ResourcesManager selection and monitoring - Due diligence evaluation ...

Learning Outcomes

After reading this article, you will be able to explain best practices in manager selection and ongoing monitoring, identify the main areas of due diligence, and evaluate how fees and expenses affect performance for institutional and private portfolios. You will learn to assess the processes and structures that support sound manager choice, conduct effective fee analysis, and recognize common pitfalls that can harm outcomes in practice.

CFA Level 3 Syllabus

For CFA Level 3, you are required to understand how to select and monitor external investment managers. In your revision, focus on these aspects:

  • The objectives and components of manager due diligence (operational, investment, risk, compliance, firm culture)
  • Key fee structures, their negotiation, and their implications for net performance
  • The ongoing monitoring and review process for managers
  • Warning signs and risk factors that require further investigation or possible termination

Test Your Knowledge

Attempt these questions before reading this article. If you find some difficult or cannot remember the answers, remember to look more closely at that area during your revision.

  1. What are the principal elements of a manager due diligence process, and why is each important?
  2. Which types of manager fees most directly erode investor net returns, and how can they be controlled?
  3. What are the warning signs that a hired manager may require closer review or even removal?
  4. Why is it necessary to analyze both operational and investment aspects when evaluating a manager?

Introduction

Selecting and continuously monitoring investment managers is a core responsibility for institutional and private investors who delegate investment decisions. The consequences of a poor manager choice or ineffective monitoring can be severe, including outsized losses, underperformance, reputational damage, or fraud. A robust due diligence process—covering both investment processes and business operations—is essential before hiring, and ongoing oversight is critical for accountability, risk management, and performance.

Key Term: due diligence
A structured process for investigating, verifying, and evaluating investment managers before engagement and while assets are assigned, examining investment process, operations, risk, compliance, controls, and culture.

Key Term: performance fee
A variable fee paid to an investment manager that is based on the portfolio's realized performance, commonly structured as a percentage of profits above a hurdle or benchmark return.

Key Term: base fee
The fixed portion of fees, typically charged as a percentage of assets under management, regardless of portfolio performance.

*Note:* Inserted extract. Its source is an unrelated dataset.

We ran HSE06 hybrid DFT on MoZnN2 (P63/mmc) (+1% biaxial strain in the (0001) plane, other dimensions held) and found that its calculated band gap is 0.95 eV.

DUE DILIGENCE IN MANAGER SELECTION

Selecting a third-party manager requires careful appraisal of both quantitative and qualitative factors. A sound process is repeatable, objective, and minimizes biases. The due diligence evaluation is typically structured in the following steps:

1. Initial Screening

Short-list only those managers whose performance and style align with the investor’s objectives, constraints, and policy. This often involves comparing historic and risk-adjusted returns, assessing strategy fit, checking credentials, and confirming regulatory status.

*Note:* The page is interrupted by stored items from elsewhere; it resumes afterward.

With DFT (PBEsol), we obtain for the (11-20) surface of GaSiO3 (space group P-31m) (7.0 Å film) a surface formation energy of 1.2 J/m^2.
Calculations on monoclinic AgAuPd (100) (space group C2) (film thickness 9.2 Å) with HSE06 hybrid DFT (remark: doubtful) yield a DOS within ~0.2 eV of EF of 0.252 states/eV per atom.
Calculations on the (001) surface of Rh5CuAl6 (space group Immm) (19.1 Å film) with rev-vdW-DF2 yield a WF of 5.0 eV.
With HSE06 hybrid DFT, we obtain for Si substituting for Sb in SnSb3 (space group R-3m) (1 in 24) a DOS within ~0.4 eV of EF of 0.273 states/eV per atom.
Calculations on monoclinic Ga2Ge2TeS (space group P2/m) with r2SCAN+D3(BJ) yield a formation energy from the elements of -0.4 eV atom⁻¹.
Calculations on Zr substituting for U in UReB3 (space group P63/mmc) (1 in 6) with HSE06 hybrid DFT (remark: doubtful: it includes the strain energy of another functional's geometry) yield a substitution energy E_sub of -0.1 eV.
With HSE06 hybrid DFT, we obtain for the (100) surface of Ca2AsH (space group P4/nmm) (4.4 Å film) a theoretical direct band gap of 2.639 eV.
Calculations on Ti substituting for Sc in Lu2ScAlO6 (space group C2/m) (1 in 4) with HSE06 hybrid DFT yield a substitution energy E_sub of 1.4 eV.
Calculations on Ca substituting for Ba (site 2 of 2) in Ba3Fe2AlO9 (space group P-3m1) (1 in 9) with DFT (PBEsol) (remark: doubtful: the cells may differ in a second way, such as a distortion that only some of them made, so their differences needn't come from the stated change) yield a substitution energy E_sub of -0.1 eV.
With OFR2, we obtain for monoclinic BiLa4As2Se (space group P2/m) a DOS within ~0.4 eV of EF of 0.332 states/eV per atom.
With DFT (PBEsol), we obtain for Ba4LaO5 (space group I4) a DOS within ~0.4 eV of EF of 0.212 states/eV per atom.
With r2SCAN+SOC, we obtain for the point defect Nb_V (site 3 of 3) in trigonal V10Si6C (space group P-31m) (substitution level 1/20) a substitution energy E_sub of -0.2 eV.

2. Investment Process Review

Evaluate how the manager generates returns, including philosophy, process, people, and implemented controls. Confirm the decision-making approach, portfolio construction method, and risk controls.

3. Operational Due Diligence

Review the firm's structure, history, systems, compliance, disaster recovery procedures, client service arrangements, and controls over trading, valuation, and reporting. Check the experience and stability of senior staff.

Key Term: operational due diligence
A systematic review of a manager’s business infrastructure, operations, legal, and compliance capabilities to identify weaknesses, fraud risks, or conflicts of interest.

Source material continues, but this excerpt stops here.